**REQUIRED WORK**
**A)** Using the mailing list message about attribution requirements, answer these questions.
(i) At what time on July 23, 2013, did Kent Mewhort write the quoted passage?
(ii) When someone else redistributes an openly licensed work, from whom do the downstream recipients receive their license?
(iii) What do many open licenses such as Creative Commons explicitly prohibit?
**B)** Quote every sentence in the mailing list message about attribution requirements that contains the phrase "original licence", leaving out the quote marks at the start of lines.

**PROVIDED PASSAGE**
[od-discuss] Questions about attribution requirements in OS and English Heritage data

Mike Linksvayer ml at gondwanaland.com
Tue Jul 23 18:53:17 UTC 2013


On Tue, Jul 23, 2013 at 1:21 AM, Kent Mewhort <kent at openissues.ca> wrote:
> Sure, let me try to clarify.  If an author places a work under an open
> licence, this is effectively a licence "to the world".  The author grants
> the rights to anyone who receives the work.  If someone else redistributes
> that work, the downstream recipients are still receiving their licence from
> the original author, not the redistributor.  The original licence applies to
> everyone and there is no need to "sublicence".
>
> In fact, a lot of open licences such as Creative Commons explicitly prohibit
> sublicensing.  This is to make it clear that you're not allowed to
> redistibute the work under a different licence.  You can't add any terms to,
> nor remove any terms from, the original licence.  Of course, if you make
> modifications, you can attach additional terms onto your own modifications
> (unless a copyleft clause requires you to place these under the same
> licence).  Copyleft or not though, the original work is still under the
> original licence.

**DATASET**
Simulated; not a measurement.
{"formula": "Sc2Ir3Ga", "space_group": "P6_3/mmc", "property": "relaxed structure and formation energy", "method": {"name": "r²SCAN", "program": "dft", "known_error": "On alloys and other crystals with few anions or none in our tests, it missed measured formation enthalpies by 0.05 eV per atom and volumes by 1.5% on average. Its competing phases and elements may have used any of our builds. Put on one zero, their energies agreed within 0.13 meV per atom in nine of ten, but about one magnetic run in fifty ended in another state."}, "notes": ["A learned potential took the relaxation's first steps, and DFT finished it. No distortion of lower symmetry was looked for, except any that an order of spins or orbitals brings, so the crystal may be unstable against one.", "The values with spin–orbit coupling rest on a further run, with no atom moved. All the others leave it out.", "The hull is built from a list of measured and predicted phases of these elements, in the same method. Most of those were relaxed by a learned potential and then loosely by DFT, which in a few left the potential's cell as it was.", "In our tests the cohesive energies of 22 transition metals missed by 0.4 eV per atom on average, and a compound carries its elements' errors in proportion.", "The states at the Fermi level are averaged over about 0.1 eV.", "The formation energy is relative to hcp Sc (ferromagnetic in r²SCAN, unlike the real metal; the moments lower that metal by about 40 meV per Sc atom), fcc Ir and α-Ga."], "values": {"formation_energy_eV_per_atom": -0.907, "energy_above_hull_meV_per_atom": 48, "cohesive_energy_eV_per_atom": 6.28, "band_gap_eV": 0.0, "states_at_fermi_level_per_eV_per_atom": 0.43, "unenhanced_sommerfeld_coefficient_mJ_per_K2_per_mol_of_atoms": 1.02, "density_g_per_cm3": 12.45, "volume_Å3_per_atom": 16.37, "magnetic_order": "none", "formation_energy_with_spin_orbit_eV_per_atom": -0.904, "band_gap_with_spin_orbit_eV": 0.0, "states_at_fermi_level_with_spin_orbit_per_eV_per_atom": 0.49, "dimensions_of_bonding": 3, "is_polar": false, "nearest_neighbours_Å": {"Ir–Ga": 2.52, "Sc–Ir": 2.85}, "neighbours": {"Sc": "9 Ir (3 at 2.85 and 6 at 3.08 Å), 4 Sc (1 at 2.94 and 3 at 3.26 Å) and 3 Ga at 3.16 Å", "Ir": "2 Ga at 2.52 Å, 4 Ir (2 at 2.63 and 2 at 2.78 Å) and 6 Sc (2 at 2.85 and 4 at 3.08 Å) [icosahedron]", "Ga": "6 Ir at 2.52 Å and 6 Sc at 3.16 Å [icosahedron]"}, "shortest_distances_of_other_pairs_Å": {"Ga–Ga": 3.88}, "lowest_mixture_of_other_formulas": [{"formula": "ScIr2Ga", "space_group": "Fm-3m", "share_of_atoms": 0.667, "formation_energy_eV_per_atom": -0.872, "structure_is_from": "the Materials Project"}, {"formula": "ScIr", "space_group": "Pm-3m", "share_of_atoms": 0.333, "formation_energy_eV_per_atom": -1.122, "structure_is_from": "the Materials Project"}], "energy_above_that_mixture_meV_per_atom": 48}, "structure": {"cell": {"a": 5.406, "c": 7.76}, "sites": [["Sc", "4f", "1/3", "2/3", 0.0604], ["Ir", "6h", 0.8286, 0.6572, 0.25], ["Ga", "2a", 0, 0, 0]], "relaxed_in": "r²SCAN", "before_relaxation": {"source": "a calculated one from the Open Quantum Materials Database", "space_group": "P6_3/mmc", "cell": {"a": 5.427, "c": 7.845}, "sites": [["Sc", "4f", "1/3", "2/3", 0.0609], ["Ir", "6h", 0.8283, 0.6566, 0.25], ["Ga", "2a", 0, 0, 0]]}}, "notes_on_the_results": {"notes": ["Another structure of this formula, one built by analogy with a form of Sc₂Rh₃Ga, in space group P-3m1, lies 36 meV per atom below the crystal. That structure has a formation energy of −0.944 eV per atom and 15.5 Å³ per atom, and is listed with 12 atoms in its primitive cell. On its own mesh of k-points, that structure's gap is zero in r²SCAN.", "No lower state came from starting with parallel spins."]}, "run_times": {"relaxation_and_ground_state": ["The learned potential PET-MAD, first guess at the structure, which DFT may not use (12 atoms): 12 s on 4 vCPUs (AMD EPYC).", "r²SCAN single point, 5 runs (12 atoms): from 10 s (245 k-points, light settings) to 24 s (245 k-points, spin-polarised, light settings) on 4 vCPUs (Intel Xeon), summing to 89 s.", "r²SCAN relaxation (12 atoms, 245 k-points, 5 steps): 10 s on 16 vCPUs (Intel Xeon).", "r²SCAN single point with band energies (12 atoms, 320 k-points, bands at 109 k-points): 10 s on 16 vCPUs (Intel Xeon).", "r²SCAN single point with density of states (12 atoms, 108 k-points, 864-point k-mesh for the density of states): 23 s on 4 vCPUs (Intel Xeon).", "r²SCAN+SOC single point with density of states (12 atoms, 108 k-points, 864-point k-mesh for the density of states): 30 s on 16 vCPUs (Intel Xeon).", "Together these used 22 vCPU-minutes."]}}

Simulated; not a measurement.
{"formula": "TlAgS", "space_group": "Pnma", "property": "Seebeck coefficient against doping and temperature", "of": {"carriers": "holes"}, "method": {"name": "Boltzmann equation at a constant relaxation time, on HSE06's bands with spin–orbit coupling, as our own script fitted them to its levels and r²SCAN's", "program": "The DFT code and BoltzTraP2 26.3.1", "known_error": "In our tests on 16 doped crystals with gaps under 1 eV in r²SCAN, it missed 66 measured coefficients by 20 μV/K in the median, and nine in ten by under 70."}, "notes": ["BoltzTraP2 interpolated the bands from 153 k-points that symmetry leaves distinct, and misses further points near the edges by about 1 meV.", "Each mass is that of one parabolic band with as many holes and the same conductivity or Seebeck coefficient. Those are of the holes alone, and count the undoped crystal's own among them.", "While one sign of carrier conducts, the coefficient depends on how the relaxation time changes with energy, and not on its length. The second set of values has scattering in proportion to the density of states, which in doped crystals missed measurements by more, nearly always falling short, and sometimes had the wrong sign.", "Doping only moves the Fermi level in the static crystal's bands, which is crude at 10²¹ per cm³. Phonon drag and polarons are left out, and whether the crystal can be so doped or so heated isn't calculated.", "The remaining notes are on the crystal's structure and ground state.", "r²SCAN puts Cu's and Ag's filled d levels too high, so such a compound's gap is typically 0.6 to 1.1 eV too narrow, and can close."], "caution": "Some of these results are doubtful; see the notes after them.", "structure": {"cell": {"a": 9.235, "b": 4.4, "c": 7.181}, "sites": [["Tl", "4c", -0.0011, 0.25, 0.2279], ["Ag", "4c", 0.2349, 0.25, 0.5721], ["S", "4c", 0.3053, 0.25, 0.9105]], "relaxed_in": "r²SCAN", "starting_structure": "a calculated one from the Materials Project"}, "values": {"net_doping_per_cm3": [1e+18, 1e+19, 1e+20, 1e+21], "seebeck_coefficient_microvolt_per_K": {"300 K": [487, 291, 119, 42], "600 K": [584, 387, 201, 85], "900 K": [593, 454, 264, 121]}, "seebeck_coefficient_with_scattering_by_density_of_states_microvolt_per_K": {"300 K": [444, 249, 85, 5], "600 K": [525, 328, 140, 22], "900 K": [424, 375, 184, 48]}, "seebeck_coefficient_by_axis_microvolt_per_K": {"a": {"300 K": [485, 287, 98, 12], "600 K": [555, 357, 166, 62], "900 K": [404, 415, 228, 122]}, "b": {"300 K": [498, 302, 126, 47], "600 K": [595, 398, 210, 91], "900 K": [600, 465, 275, 127]}, "c": {"300 K": [476, 281, 115, 38], "600 K": [575, 378, 194, 77], "900 K": [605, 443, 254, 112]}}, "conductivity_over_relaxation_time_1e18_per_ohm_m_s": {"300 K": [0.043, 0.43, 4.3, 36], "600 K": [0.043, 0.43, 4.2, 36], "900 K": [0.043, 0.41, 4.0, 35]}, "conductivity_over_relaxation_time_by_axis_1e18_per_ohm_m_s": {"a": {"300 K": [0.0076, 0.076, 0.73, 3.0], "600 K": [0.0066, 0.065, 0.6, 2.9], "900 K": [0.0063, 0.053, 0.49, 3.1]}, "b": {"300 K": [0.059, 0.6, 6.5, 63], "600 K": [0.064, 0.64, 6.5, 62], "900 K": [0.068, 0.64, 6.4, 60]}, "c": {"300 K": [0.064, 0.63, 5.8, 44], "600 K": [0.058, 0.58, 5.6, 43], "900 K": [0.055, 0.53, 5.1, 41]}}, "undoped_seebeck_coefficient_microvolt_per_K": {"600 K": -220, "900 K": -144}, "undoped_seebeck_coefficient_with_scattering_by_density_of_states_microvolt_per_K": {"600 K": -587, "900 K": -433}, "undoped_seebeck_coefficient_by_axis_microvolt_per_K": {"a": {"600 K": -671, "900 K": -546}, "b": {"600 K": -285, "900 K": -160}, "c": {"600 K": 54, "900 K": 45}}, "undoped_conductivity_over_relaxation_time_1e18_per_ohm_m_s": {"600 K": 0.0004, "900 K": 0.017}, "undoped_conductivity_over_relaxation_time_by_axis_1e18_per_ohm_m_s": {"a": {"600 K": 0.00015, "900 K": 0.0066}, "b": {"600 K": 0.00066, "900 K": 0.028}, "c": {"600 K": 0.0004, "900 K": 0.016}}, "undoped_carriers_of_each_sign_per_cm3": {"600 K": 3500000000000000.0, "900 K": 1.5e+17}, "fermi_level_below_the_valence_band_top_eV": {"300 K": [-0.08, -0.02, 0.07, 0.31], "600 K": [-0.22, -0.1, 0.04, 0.29], "900 K": [-0.38, -0.2, -0.01, 0.27]}, "conductivity_mass_in_electron_masses": {"300 K": [0.65, 0.65, 0.65, 0.77], "600 K": [0.66, 0.66, 0.66, 0.79], "900 K": [0.69, 0.69, 0.7, 0.81]}, "seebeck_mass_in_electron_masses": {"300 K": [0.95, 0.95, 0.96, 1.4], "600 K": [1.0, 1.0, 1.0, 1.5], "900 K": [1.1, 1.1, 1.2, 1.5]}, "highest_power_factor_over_relaxation_time_1e10_W_per_m_K2_s": {"300 K": 6.6, "600 K": 26, "900 K": 51}, "doping_at_that_power_factor_per_cm3": {"300 K": 1e+21, "600 K": 1e+21, "900 K": 1e+21}, "seebeck_coefficient_at_that_power_factor_microvolt_per_K": {"300 K": 42, "600 K": 85, "900 K": 121}, "with_a_coefficient_of_at_least_100_microvolt_per_K": {"highest_power_factor_over_relaxation_time_1e10_W_per_m_K2_s": {"300 K": 6.2, "600 K": 24}, "doping_at_that_power_factor_per_cm3": {"300 K": 1e+20, "600 K": 6e+20}, "seebeck_coefficient_at_that_power_factor_microvolt_per_K": {"300 K": 117, "600 K": 101}}, "gap_of_these_bands_eV": 0.98}, "ground_state": {"method": "r²SCAN", "program": "dft", "energy_above_hull_meV_per_atom": 13, "magnetic_order": "none"}, "notes_on_the_results": {"notes": ["The bands are r²SCAN's, corrected by a fit to HSE06's own levels at 50 k-points. Near the edges the fit misses a point that is left out of it by about 9 meV, on average.", "The bands have a gap of 0.98 eV, against a gap of 0.56 eV in r²SCAN with spin–orbit coupling. HSE06 was made self-consistent on a thin k-mesh, which can widen a narrow gap by about 0.05 eV.", "Within 0.3 eV of their top, the valence bands have maxima at Γ (one valley) and at Γ (one valley, 0.18 eV lower).", "The undoped crystal's own electrons and holes change the coefficient by 10 μV/K or more up to 10¹⁸ per cm³ at 900 K, and the second set's often at heavier doping and lower temperature too. Those values hang on the gap, and on giving electrons and holes the same relaxation time.", "The undoped values hang on the gap, and the coefficient above all on the assumption that electrons and holes have the same relaxation time. At 600 K they hold only for a perfect crystal, since a real one's defects can outnumber so few carriers. At 300 K the gap is too wide for the sums to give them.", "The values without an axis are for grains of all orientations side by side. It can conduct under 5% as well along a as it does at best, so the coefficient there is of little use, and a few carriers of the other sign can set it.", "The highest power factor is sought among the dopings of 10¹⁷ to 10²¹ per cm³ that give the coefficient the carriers' own sign, and leave the Fermi level within 0.5 eV of the gap. At 300, 600 and 900 K it is still rising at one of those limits. At 300 and 600 K its coefficient is under 100 μV/K in size, so the carriers' own conduction of heat would leave a poor thermoelectric.", "The remaining notes are on the crystal's structure and ground state.", "The crystal's relaxation moved far from the starting structure."]}, "run_times": {"this_property": ["r²SCAN+SOC single point with band energies, 6 runs (12 atoms, 60 k-points): from 16 s (bands at 8 k-points) to 37 s (bands at 70 k-points) on 16 vCPUs (Intel Xeon), summing to 2.5 min.", "Gaussian-process model of a hybrid's correction to the bands, 4 runs: 1 to 2 s each on 4 vCPUs (AMD EPYC), summing to 5 s.", "HSE06+SOC single point with band energies, 4 runs (12 atoms, 18 k-points, light settings): from 49 s (bands at 9 k-points) to 96 s (bands at 12 k-points) on 32 vCPUs (Intel Xeon), summing to 5.2 min.", "BoltzTraP2, band interpolation and Boltzmann transport (12 atoms, 8 bands, 153 irreducible k-points): 8 s on 4 vCPUs (AMD EPYC).", "BoltzTraP2, band interpolation and search for valleys (12 atoms, 8 bands, 153 irreducible k-points): 6 s on 4 vCPUs (AMD EPYC).", "Together these used 3.4 vCPU-hours."]}}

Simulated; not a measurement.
{"formula": "FeInCrF6", "space_group": "C2", "property": "refractive index and optical absorption", "method": {"name": "r²SCAN+U by independent particles, moved to HSE06's gap, without excitons, local fields, phonons or spin–orbit coupling", "program": "dft", "known_error": "We have no test on magnets, and in our tests on 54 other crystals with direct gaps over 1.2 eV, it missed the refractive index measured below the gap by 3% on average."}, "notes": ["In a magnet one shift for all transitions is crude, and those within an ion's own shell, which colour many such crystals, are missing.", "Spin–orbit coupling, which is left out, may change the gap and this spectrum.", "The onsets share the error of HSE06's gap. In our tests on 44 magnetic insulators of 3d metals, HSE06 missed the measured gap, mostly an edge of absorption, by 0.7 eV on average, and was usually too wide.", "Coordinates of k are in the reciprocal axes of the conventional cell.", "The remaining notes are on the crystal's structure and ground state.", "The crystal's structure is within 0.1 Å of space group P312.", "In our tests on five chlorides and bromides, the gap in r²SCAN with a U was up to 1.5 eV too narrow. We have tested no fluoride, whose gap may be several eV too narrow.", "r²SCAN+U can choose the wrong magnetic order, or give one to a crystal that really has none.", "With a U, an order of the d orbitals can distort a crystal far more than it really does."], "caution": "The crystal's structure or ground state is in some doubt; see the notes after the results.", "values": {"refractive_index_at_long_wavelengths": 1.65, "electronic_permittivity": 2.72, "refractive_index_at_589_nm": 1.69, "refractive_index_at_589_nm_by_polarisation": {"along c": 1.68, "along a": 1.69, "along b": 1.7}, "birefringence_at_long_wavelengths": 0.016, "birefringence_at_589_nm": 0.019, "abbe_number": 22, "onset_of_direct_absorption_at_1_per_μm_eV": 3.94, "onset_above_band_gap_eV": 0.75, "onset_of_direct_absorption_at_10_per_μm_eV": 4.1, "direct_absorption_at_589_nm_per_μm": 0, "efficiency_of_an_ideal_solar_cell_0.5_μm_thick_by_direct_absorption_percent": 0.0}, "structure": {"cell": {"a": 5.353, "b": 9.336, "c": 5.893, "beta": 90.18}, "sites": [["Fe", "2a", 0, 0, 0], ["In", "2b", 0, 0.6639, 0.5], ["Cr", "2a", 0, 0.3327, 0], ["F", "4c", 0.1257, 0.1765, 0.8201], ["F", "4c", 0.1631, 0.4732, 0.8163], ["F", "4c", 0.1975, 0.8448, 0.8243]], "relaxed_in": "r²SCAN+U (U = 2.5 eV on Fe and 1 eV on Cr)", "starting_structure": "a calculated one from the Alexandria database"}, "ground_state": {"method": "r²SCAN+U", "program": "dft", "energy_above_hull_meV_per_atom": 43, "magnetic_order": "ferromagnetic", "kind_of_order_is_decided_in_this_method": false}, "notes_on_the_results": {"notes": ["Every transition is moved up by 0.81 eV, which makes the least direct gap 3.93 eV, as in HSE06. The band gap in HSE06 is 3.18 eV, and without a phonon or the flip of a spin nothing is absorbed between the two.", "The transition across r²SCAN+U's least direct gap, at a point near k = (0.66, 0, 0.34), is weak: its Kane energy 2|p|²/m is 0.33 eV, as a mean over polarisations. The first transition at that point whose mean Kane energy is 1 eV or more lies 1.22 eV higher.", "The polarisations' onsets lie close together: their spread, from where one reaches 1 per μm to where all do, is 0.08 eV.", "Up to 11 eV, the mean ε₂, smoothed, has 6 peaks, of which the lowest in energy and the most prominent are 0.99 at 4.2 eV, 3.0 at 5.9 eV, 2.3 at 7.1 eV and 2.4 at 8.9 eV.", "Sunlight (AM1.5G) offers 1.1 mA/cm² above the band gap of 3.18 eV, of which a film 500 nm thick on a mirror, with no reflection at its front, absorbs 0.0 by direct transitions. With only the radiative loss of a perfect absorber with that gap, a film's efficiency would be 0.0%.", "The remaining notes are on the crystal's structure and ground state.", "The crystal's relaxation began in space group P312 with 9 atoms in the primitive cell, and didn't keep that symmetry.", "The magnetic order is undecided, since the lowest states are too close to rank with confidence.", "The gap depends on the order: in r²SCAN+U and on the same k-points, another state, with opposed spins and no net moment, has a gap that is 0.15 eV wider."]}, "run_times": {"this_property": ["HSE06 single point with band energies (9 atoms, 48 k-points, bands at 4 k-points, spin-polarised): 49 s on 16 vCPUs (AMD EPYC).", "r²SCAN+U single point with independent-particle optics, 2 runs (9 atoms, 320 k-points, spin-polarised): 51 s (1 k-point for the optics, 26 empty bands) and 5.0 min (41 empty bands) on 16 vCPUs (AMD EPYC).", "Together these used 1.8 vCPU-hours."]}}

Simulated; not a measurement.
{"step": "CH2NH2* → CH2* + NH2*", "face": "Ru(0001)", "about": "Part of a network of reactions for the thermal atomic layer deposition of Ru on itself. The slab was cut from the crystal at rev-vdW-DF2's lattice (a = 2.711, c = 4.276 Å), and is 6.4 Å thick, with its lowest 50% of atoms held. In rev-vdW-DF2's tests of this slab with Cl, CO and an adatom, a finer k-mesh than the energies' moved an energy of adsorption by up to 0.01 eV (0.5%), a wider cell (where the site was the same) by 0.01 eV (0.6%), and more held layers by 0.07 eV (3.3%), where the percentages are of those energies' mean size.", "method": "Plane-wave PAW DFT in our DFT code. rev-vdW-DF2 made the structures and vibrations, from starts that learned potentials proposed, and r²SCAN+rVV10, optB88-vdW and RPBE are single points on those structures. optB88-vdW is close kin to rev-vdW-DF2, so their agreement shows little, and RPBE has no dispersion, so it binds large fragments too weakly. A star marks what is adsorbed. Each fragment is alone in its cell on a clean face, where a film that grows is crowded and rough. Energies are electronic, with no zero-point energy unless they say so. The slab is Ru64, with its lowest 32 atoms held, in a cell of 1.02 nm² by 22.5 Å, with a dipole correction. Its k-mesh is 2×2 shifted for structures and 3×3 shifted for energies, which are extrapolated from a Gaussian smearing of 0.2 eV. Each energy had a search for lower electronic states. rev-vdW-DF2's also tested for a magnet, and the other methods have spin only where it found one. Reactants and products are each at their lowest found, and apart, from runs that aren't among those timed here. Atoms count as bonded within 1.22 times the sum of their covalent radii plus 0.1 Å, and hollows of different stacking aren't told apart.", "search": "The learned potential PET-MAD began 18 scans and 40 guesses with the bonds half made, and refined the lowest, which it also tried at 24 other places. DFT tried 2 of the lowest paths, and a lower one may exist. Moves between sites and conformers are taken to be faster than the step. One calculator jumped between all these structures, which is the likely cause of any warning on its trajectory's energy.", "known_errors": ["Against 15 barriers of small molecules on Ru, Rh, Ir and NiAl, derived from measurements (three are those of functionals that match molecular beams, one of them RPBE), the mean absolute error was 0.41 eV (46% of the mean size) in rev-vdW-DF2, 0.50 (55%) in r²SCAN+rVV10, 0.35 (39%) in optB88-vdW and 0.16 (18%) in RPBE. On average rev-vdW-DF2 put the 7 from the gas 0.56 eV (77%) too low, the 5 splittings on the surface 0.29 eV (31%) too low and the 3 recombinations 0.28 eV (22%) too high. In rev-vdW-DF2, 29 differences between them of over 0.2 eV (0.87 on average) were 58% off, and 86% had the right sign. So rev-vdW-DF2 missed our pass mark (0.2 eV and 25%, with differences under 50% off and 85% right in sign). RPBE met it. Trends between faces are barely tested. No measured case had a halogen, a precursor or a large ligand, or was on Mo or a silicide.", "A random 162 steps were searched again on PET-MAD alone, about three times as hard and from another seed. In rev-vdW-DF2 its top was over 0.1 eV lower (about 14% of a typical barrier) in 24, and that much higher in 11. Only 10 of the lower ones were converged saddles that lead to the products, and those were at most 0.5 eV lower.", "As a test of the program alone, VASP made r²SCAN+rVV10 single points on the same structures for 83 steps of smaller fragments without spin. Its barriers differed from our DFT code's by a mean 0.003 eV (0.5% of their mean size), and by at most 0.01."], "outcome": "The top is a saddle that was converged on DFT's forces, with a negative curvature along its mode. DFT relaxations from its two sides gave the structures before and after it.", "top_above_the_reactants_eV": {"rev-vdW-DF2": 1.14, "r²SCAN+rVV10": 1.17, "optB88-vdW": 1.16, "RPBE": 1.16, "range": "0.03 eV, 3% of their mean size (0.03 eV without RPBE)"}, "reaction_energy_eV": {"rev-vdW-DF2": -0.41, "r²SCAN+rVV10": -0.49, "optB88-vdW": -0.37, "RPBE": -0.35, "range": "0.14 eV, 35% of their mean size (0.12 eV without RPBE)", "signs": "agree"}, "rates": {"about": "By transition-state theory, at kT/h over the highest in free energy of the top and the two sides, with no tunnelling, diffusion or count of equivalent paths. Where two fragments meet, a constant is per site, and is to be multiplied by both coverages. The adsorbate's atoms vibrate harmonically on a rigid slab, with imaginary modes and those under 50 cm⁻¹ raised to that, which understates the entropy of what is loosely bound.", "°C": [200, 300, 400], "forward": {"rev-vdW-DF2_zero_point_change_to_the_top_eV": -0.18, "rev-vdW-DF2_prefactor_over_the_top_at_300_°C_per_s": "6.7e+13", "log10_rate_constant_per_s": {"rev-vdW-DF2": [3.4, 5.4, 6.7], "r²SCAN+rVV10": [3.1, 5.1, 6.5], "optB88-vdW": [3.2, 5.2, 6.6], "RPBE": [3.2, 5.2, 6.6], "range": [0.3, 0.3, 0.2], "range_without_RPBE": [0.3, 0.3, 0.2]}}, "backward": {"rev-vdW-DF2_zero_point_change_to_the_top_eV": -0.03, "rev-vdW-DF2_prefactor_over_the_top_at_300_°C_per_s": "4.9e+13", "log10_rate_constant_per_s": {"rev-vdW-DF2": [-2.6, 0.3, 2.4], "r²SCAN+rVV10": [-3.8, -0.7, 1.5], "optB88-vdW": [-2.5, 0.4, 2.5], "RPBE": [-2.2, 0.6, 2.6], "range": [1.6, 1.3, 1.1], "range_without_RPBE": [1.3, 1.1, 1.0]}}}, "in_rev-vdW-DF2": {"apart": {"CH2NH2*": "C to 2 Ru; N to 1 Ru", "CH2*": "C to 3 Ru; H to 1 Ru", "NH2*": "N to 2 Ru"}, "along_the_path": {"before": {"eV_against_the_top_on_the_structures_mesh": -1.14, "parting_C1–N4_Å": 1.48, "bonded": "C to 2 Ru; H to 1 Ru; N to 1 Ru"}, "top": {"eV_against_the_top_on_the_structures_mesh": 0.0, "parting_C1–N4_Å": 2.03, "bonded": "C to 3 Ru; N to 1 Ru"}, "after": {"eV_against_the_top_on_the_structures_mesh": -1.52, "parting_C1–N4_Å": 3.02, "bonded": "C to 3 Ru; H to 1 Ru; N to 2 Ru"}}, "at_the_top": {"bonds_to_the_slab_Å": {"C1–Ru(s)": [2.14, 2.17, 2.18], "N4–Ru(s)": [2.04]}, "own_bonds_Å": {"C1–H2": 1.12, "C1–H3": 1.12, "N4–H5": 1.02, "N4–H6": 1.02}, "bader_charge_e": -0.44, "bader_charges_e": {"C1": -0.37, "H2": 0.06, "H3": 0.07, "N4": -0.95, "H5": 0.38, "H6": 0.38}, "work_function_eV": {"clean": 5.3, "with_it": 4.51}, "d_band_centre_of_the_bonded_atoms_when_clean_eV": -1.46, "largest_move_of_a_slab_atom_Å": 0.1, "wavenumbers_cm-1": "428i 19i 216 228 290 387 442 485 497 674 766 857 1229 1454 2718 2768 3369 3498", "structure_Å": "C1 0.00 0.00 1.51; H2 -0.19 0.93 2.10; H3 0.69 -0.63 2.13; N4 -1.70 -0.95 2.11; H5 -1.43 -1.77 2.65; H6 -2.26 -0.28 2.64; Ru(s) -1.39 -0.80 0.10; Ru(s) 1.39 -0.78 0.04; Ru(s) 0.01 1.61 0.04"}}, "run_times": ["a search for a fragment's poses with the learned potential PET-MAD (70 atoms): 102 s on 16 vCPUs (AMD EPYC).", "a search for a step's saddles with the learned potential PET-MAD (70 atoms): 766 s on 16 vCPUs (AMD EPYC).", "rev-vdW-DF2 search for a saddle and its ends in our DFT code, with the learned potential PET-MAD choosing the steps (70 atoms): 496 s on 16 vCPUs (AMD EPYC).", "rev-vdW-DF2 relaxation of a slab in our DFT code (64 atoms): 29 s on 16 vCPUs (AMD EPYC).", "rev-vdW-DF2 single point on a slab in our DFT code, with a search for lower electronic states, 3 runs (64 to 70 atoms): 16 to 310 s each on 16 vCPUs (AMD EPYC).", "r²SCAN+rVV10 single point on a slab in our DFT code, with a search for lower electronic states, 2 runs (64 to 70 atoms): 107 to 130 s each on 16 vCPUs (AMD EPYC).", "optB88-vdW single point on a slab in our DFT code, with a search for lower electronic states, 2 runs (64 to 70 atoms): 32 to 38 s each on 16 vCPUs (AMD EPYC).", "RPBE single point on a slab in our DFT code, with a search for lower electronic states, 2 runs (64 to 70 atoms): 24 to 30 s each on 16 vCPUs (AMD EPYC).", "rev-vdW-DF2 force constants of an adsorbate by finite differences in our DFT code (70 atoms): 581 s on 16 vCPUs (AMD EPYC)."]}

**ANSWERS TO THIS EXERCISE**
**A)**
(i) 1:21 AM
(ii) The original author
(iii) Sublicensing

**B)**
- The original licence applies to everyone and there is no need to "sublicence".
- You can't add any terms to, nor remove any terms from, the original licence.
- Copyleft or not though, the original work is still under the original licence.